__Task statement__.
Using the text on tempering and tensile tests of steel specimens below, please say whether each statement agrees with it, answering yes or no and quoting the deciding words exactly: (a) the standard tempering treatment for T-series steels lasts 20 hours at the stated temperature; (b) the standard tempering treatment for B-series steels uses water cooling; (c) the results of the room temperature tensile tests are given in Table 8.

__Source text__.
Tensile strength and 0.2% proof stress of the reference specimen BO (NF616)
are the lowest among B-series steel specimens at any tempering temperature
and the values of the B-series specimens increase in the order of "B1 and
B2", "B5" and "B3 and B4". The B1-B4 specimens exhibit excellent
resistance to temper softening due to the action of chromium and cobalt,
as compared with that of the reference specimen BO. Table 9 shows the
action of rhenium as well.
In view of the test results in Tables 8 and 9, a standard tempering
treatment for the various test specimens was determined as follows.
Standard tempering treatment for T-series steels:
keeping at 680.degree. C. for 20 hours and air cooling
Standard tempering treatment for B-series steels:
keeping at 770.degree. C. for 1 hour and air cooling
(2) Evaluation of the Standard Tempered Specimen
The standard tempered specimens of T-series and B-series steels were
subjected to following various tests.
(i) Tensile Test at Room Temperature
The test results of room temperature tensile tests are shown in Table 10.
The T-series steels of this invention exhibited tensile strength higher
than that of the reference specimen TO, and likewise the B-series steels
of this invention exhibited tensile strength higher than that of the
reference specimen BO. Elongation to rupture of the T-series and B-series
steels were about 20%, and they are strong enough.
(ii) Tensile Test at Elevated Temperature
The test results of high temperature tensile tests are shown in Table 4.

__Given data__.
Calculated properties

Q: What does r2SCAN give for a Re substitutional on Hf in baddeleyite-type HfO<sub>2</sub> (M<sub>tot</sub> = 1 μ_B at q = +2, M<sub>tot</sub> = 2 μ_B at q = +1)?
A: The mass-weighted structural difference ΔQ = (Σ m<sub>i</sub> ΔR_i²)^½ between charge states +2 and +1 is 1.96 amu^½ Å and the largest atomic displacement between the +2 and +1 charge states is 0.09 Å.

Task: estimate the HISS result for a Ti substitutional on Si in 4H-SiC (k configuration on the Si sublattice, M(q = 0) = 0 μ_B, M(q = -1) = 1 μ_B).
Answer: mass-weighted structural difference ΔQ = (Σ m<sub>i</sub> ΔR_i²)^½ between charge states 0 and -1 0.75 amu^½ Å and largest atomic displacement between the 0 and -1 charge states 0.08 Å

Q: What does HISS give for an As substitutional on Si in β-Si<sub>3</sub>N<sub>4</sub> (M<sub>tot</sub> = 0 μ_B at q = +1, M<sub>tot</sub> = 1 μ_B at q = 0) (remark: one charge is never the lowest (negative U))?
A: The mass-weighted structural difference ΔQ = (Σ m<sub>i</sub> ΔR_i²)^½ between charge states +1 and 0 is 2.10 amu^½ Å and the largest atomic displacement between the +1 and 0 charge states is 0.23 Å.

Q: What does r2SCAN give for interstitial F next to interstitial H in alpha-quartz SiO2 [P3221] (net spin 1 μB at charge -1 and 0 μB at charge -2) (remark: one charge is never the lowest (negative U); the pair isn't bound at some charges)?
A: The mass-weighted structural difference ΔQ = (Σ m<sub>i</sub> ΔR_i²)^½ between charge states -1 and -2 is 3.55 amu^½ Å and the largest atomic displacement between the -1 and -2 charge states is 0.34 Å.

Q: What does r2SCAN give for a vacancy–Li defect pair (V<sub>Si</sub>–Li<sub>i</sub>) in Si (M<sub>tot</sub> = 2 μ_B at q = +1, M<sub>tot</sub> = 3 μ_B at q = 0) (remark: the spin is unsure)?
A: The mass-weighted structural difference ΔQ = (Σ m<sub>i</sub> ΔR_i²)^½ between charge states +1 and 0 is 2.57 amu^½ Å and the largest atomic displacement between the +1 and 0 charge states is 0.56 Å.

Q: What does HISS give for Pt on Ga's site in wurtzite GaN [P63mc] (net spin 3 μB at charge 0 and 2 μB at charge -1)?
A: The mass-weighted structural difference ΔQ = (Σ m<sub>i</sub> ΔR_i²)^½ between charge states 0 and -1 is 3.27 amu^½ Å and the largest atomic displacement between the 0 and -1 charge states is 0.22 Å.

__Result of this exercise__.
(a) Yes: "keeping at 680.degree. C. for 20 hours and air cooling"
(b) No: "keeping at 770.degree. C. for 1 hour and air cooling"
(c) No: "The test results of room temperature tensile tests are shown in Table 10."